Preferred stock is more like an investment than other equity capital issued by cooperatives, and in many instances, it may represent capital raised from the general public or non-patron groups.
Membership Fees are a third source of initial equity capital when cooperatives are organized on a non-stock basis. Paying the membership fee is thus equivalent to purchasing a share of voting stock. Some cooperatives expect fees to be paid yearly in proportion to the business the member does or will do with the cooperative.
Membership Certificates are issued by non-stock cooperatives to members when membership fees are paid. These funds pay all or a part of the costs associated with operating the cooperative.
Capital Certificates, also issued by non-stock cooperatives, are similar to preferred stock certificates in that they may bear interest, have due dates, usually have no voting rights, and can be issued to both members and nonmembers. Deferred Patronage Refunds.
Cooperatives can retain 80 percent of net margins and pay member-patrons the remaining 20 percent in cash. The 80 percent of net margins, which could be paid to members as patronage refunds, are accumulated by the cooperative until sufficient capital is accumulated to finance needed facilities and operations. They may then be redeemed under a revolving capital plan. Retention of Unallocated Reserves.
Some capital reserves are retained by the cooperative on an unallocated basis. These reserves are generally designed to absorb possible operating losses and are sometimes established to comply with state laws.
Per-unit Capital Retains
Per-unit Capital Retains, used primarily by marketing cooperatives, are invested in cooperatives through deductions from sales proceeds on a physical unit basis.

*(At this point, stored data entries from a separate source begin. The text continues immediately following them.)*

Simulation summary

Formula & Space group & System & Theory & Remark & Result \\
\hline
SiC & P63mc & single Shockley stacking fault (3,1) on (0001), 4H polytype, Zhdanov numbers counted towards the Si face, under 3% tensile strain along the plane's normal, counting the work against that constant stress & HSE06 on r²SCAN geometries & not checked against measurements & fault energy per unit area 12.5 mJ/m² \\
Ge (germanium) & Fd$\bar{3}$m & (111) CTB, under 3% compressive strain along the plane's normal, counting the work against that constant stress & LDA on r²SCAN geometries & not checked against measurements & fault energy per unit area 41.2 mJ/m² \\
TiAl (titanium monoaluminide) & P4/mmm & (111) CTB, under 2% tensile biaxial strain in the plane & r2SCAN meta-GGA & not checked against measurements; a lower, probably false magnetic state was set aside & fault energy per unit area 77.4 mJ/m² \\
Ir & Fm-3m & extrinsic stacking fault on (111) & LDA on r²SCAN geometries & not checked against measurements & fault energy per unit area 375 mJ/m² \\
GaP (gallium(III) phosphide) & F$\bar{4}$3m & (111) ISF & LDA on r²SCAN geometries & - & fault energy per unit area 41.2 mJ/m² \\
Ag (elemental silver) & Fm$\bar{3}$m & (111) CTB, under 3% tensile strain along the plane's normal, counting the work against that constant stress & r2SCAN meta-GGA & not checked against measurements & fault energy per unit area 5.7 mJ/m² \\
AlAs (aluminium arsenide) & F$\bar{4}$3m & (111) ISF & r2SCAN meta-GGA & - & fault energy per unit area 27.1 mJ/m²; unrelaxed fault energy 27.9 mJ/m² \\
Cd (cadmium metal) & P6$_{3}$/mmc & extrinsic SF on (0001) & PBEsol on r²SCAN geometries & not checked against measurements & fault energy per unit area 108 mJ/m² \\
InAs (indium(III) arsenide) & F$\bar{4}$3m & (111) CTB, a rotation twin, under 3% compressive strain along the plane's normal, counting the work against that constant stress & r2SCAN meta-GGA & not checked against measurements & fault energy per unit area 18.9 mJ/m² \\
I2 stacking fault on (0001) in a random wurtzite Zn0.917Mg0.083O alloy & - & without segregation & PBEsol on r²SCAN geometries & the same calculation in r2SCAN missed its lab check & fault energy 61.5 mJ/m² \\
Zr (zirconium) & P6$_{3}$/mmc & (0001) I3 (T2) stacking fault & RPBE on r²SCAN geometries & not checked against measurements & fault energy per unit area 323 mJ/m² \\
Au (gold) & Fm$\bar{3}$m & (111) CTB & r2SCAN meta-GGA & not checked against measurements & fault energy per unit area 15.0 mJ/m²; unrelaxed fault energy 17.3 mJ/m² \\
GaAs (gallium(III) arsenide) & F$\bar{4}$3m & (111) ISF, under 2% tensile biaxial strain in the plane & PBEsol on r²SCAN geometries & not checked against measurements & fault energy per unit area 62.6 mJ/m² \\
CdTe & F-43m & coherent twin boundary on (111), a rotation twin, under 2% compressive biaxial strain in the plane & HSE06 on r²SCAN geometries & not checked against measurements & fault energy per unit area 3.6 mJ/m² \\
AlSb (aluminium antimonide) & F$\bar{4}$3m & (111) CTB, a rotation twin, under 2% compressive biaxial strain in the plane & r2SCAN meta-GGA & not checked against measurements & fault energy per unit area 7.8 mJ/m² \\
GaSb (gallium(III) antimonide) & F$\bar{4}$3m & antiphase domain boundary on (110), with 2×10²⁰ free holes per cm³ & r2SCAN meta-GGA & not checked against measurements & fault energy per unit area 189 mJ/m² \\
ZnO (zinc(II) oxide) & P6$_{3}$mc & I$_{1}$ stacking fault on (0001), under 2% tensile biaxial strain in the plane & PBEsol on r²SCAN geometries & not checked against measurements & fault energy per unit area 41.2 mJ/m² \\
BP (boron monophosphide) & F$\bar{4}$3m & antiphase domain boundary on (110) & PBEsol on r²SCAN geometries & not checked against measurements & fault energy per unit area 533 mJ/m² \\
InSb (indium(III) antimonide) & F$\bar{4}$3m & (111) ISF, under 3% compressive strain along the plane's normal, counting the work against that constant stress & LDA on r²SCAN geometries & not checked against measurements & fault energy per unit area 46.1 mJ/m² \\
BAs (boron monoarsenide) & F$\bar{4}$3m & antiphase domain boundary on (112), mean of two inequivalent boundaries & PBEsol on r²SCAN geometries & not checked against measurements & fault energy per unit area 691 mJ/m² \\
InP (indium(III) phosphide) & F$\bar{4}$3m & antiphase domain boundary on (110), after sliding sideways from the ideal structure, with 10×10²⁰ free holes per cm³ & PBEsol on r²SCAN geometries & not checked against measurements & fault energy per unit area 271 mJ/m² \\
the intrinsic stacking fault on (111) in a random zinc-blende Cd0.75Mg0.25Te alloy & - & without segregation & r2SCAN meta-GGA & this method missed its lab check & fault energy 6.2 mJ/m² \\
Pd (palladium) & Fm$\bar{3}$m & (111) CTB, under 3% compressive strain along the plane's normal, counting the work against that constant stress & LDA on r²SCAN geometries & not checked against measurements & fault energy per unit area 106 mJ/m² \\
ZnSe (zinc(II) selenide) & F$\bar{4}$3m & antiphase domain boundary on (110), after sliding sideways from the ideal structure, under 3% compressive strain along the plane's normal, counting the work against that constant stress & PBEsol on r²SCAN geometries & not checked against measurements & fault energy per unit area 1799 mJ/m² \\
GaN & P63mc & I1 stacking fault on (0001) & PBEsol on r²SCAN geometries & not checked against measurements & fault energy per unit area 20.4 mJ/m² \\
ZnS (zinc(II) sulfide) & F$\bar{4}$3m & antiphase domain boundary on (110), after sliding sideways from the ideal structure, with 2×10²⁰ free holes per cm³ & LDA on r²SCAN geometries & not checked against measurements & fault energy per unit area 2304 mJ/m² \\
AlN (aluminium nitride) & P6$_{3}$mc & IDB* inversion domain boundary on (10$\bar{1}$0), with 2×10²⁰ free electrons per cm³ & PBEsol on r²SCAN geometries & not checked against measurements & fault energy per unit area 251 mJ/m² \\
BN (boron nitride) & F$\bar{4}$3m & (111) CTB, a rotation twin, under 2% tensile biaxial strain in the plane & PBEsol on r²SCAN geometries & not checked against measurements & fault energy per unit area 105 mJ/m² \\
Pt (platinum) & Fm$\bar{3}$m & hexagonal stacking band of 4 layers on (111), both faces together & PBEsol on r²SCAN geometries & not checked against measurements & fault energy per unit area 684 mJ/m² \\
CuBe & Pm$\bar{3}$m & antiphase domain boundary on (112), with a shift of 1/2[11-1] & RPBE on r²SCAN geometries & the same calculation in r2SCAN missed its lab check & fault energy per unit area 330 mJ/m² \\
Ti (titanium) & P6$_{3}$/mmc & (0001) I2 intrinsic stacking fault, under 2% compressive biaxial strain in the plane & PBEsol on r²SCAN geometries & not checked against measurements & fault energy per unit area 312 mJ/m² \\
InN (indium(III) nitride) & P6$_{3}$mc & (0001) I2 intrinsic stacking fault, with 10×10²⁰ free holes per cm³ & LDA on r²SCAN geometries & not checked against measurements & fault energy per unit area 66.8 mJ/m² \\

Cooperative bylaws may place such retains in a revolving capital fund, providing that when the cooperative has adequate finances, the fund will be revolved. Revolving Fund Financing allows cooperatives to constantly renew their capital structures, to provide an unending source of member capital, and, at the same time, assure that the oldest equities would be paid back first.
Under this financing method, members’ revolving equities are allocated to them on the cooperatives’ books, and these equities are used to conduct the business.
Cooperatives may often find equity capital sources are not adequate either to begin or to maintain a sound and stable financial structure. As a result, many co-ops must find permanent external sources.
Some cooperatives raise external funds from non-member investors and creditors. Raising funds this way gives the cooperative greater leverage; that is, it can borrow additional capital on a smaller percent of net worth. These farm Co-Op Loans allow a farm owner a lower investment and the creditors share a greater portion of the risk.
One of the biggest organizations for obtaining a farm Co-Op loan is
CoBank. CoBank is part of the Farm Credit System, a $78 billion nationwide network of banking institutions created by Congress in 1916.
CoBank offers its customers a wide variety of products and services at competitive interest rates, such as Farm Co-Op Loans, in part because it is a federally chartered and regulated Farm Credit Bank.
Most of the bank’s customers are agricultural cooperatives that process, market, transport, and export agricultural products as diverse as beans, fruits, vegetables, grains, cotton, dairy, livestock, and fish. At yearend 1997, loans to these 1,500 cooperatives made up 60 percent of the bank’s loans.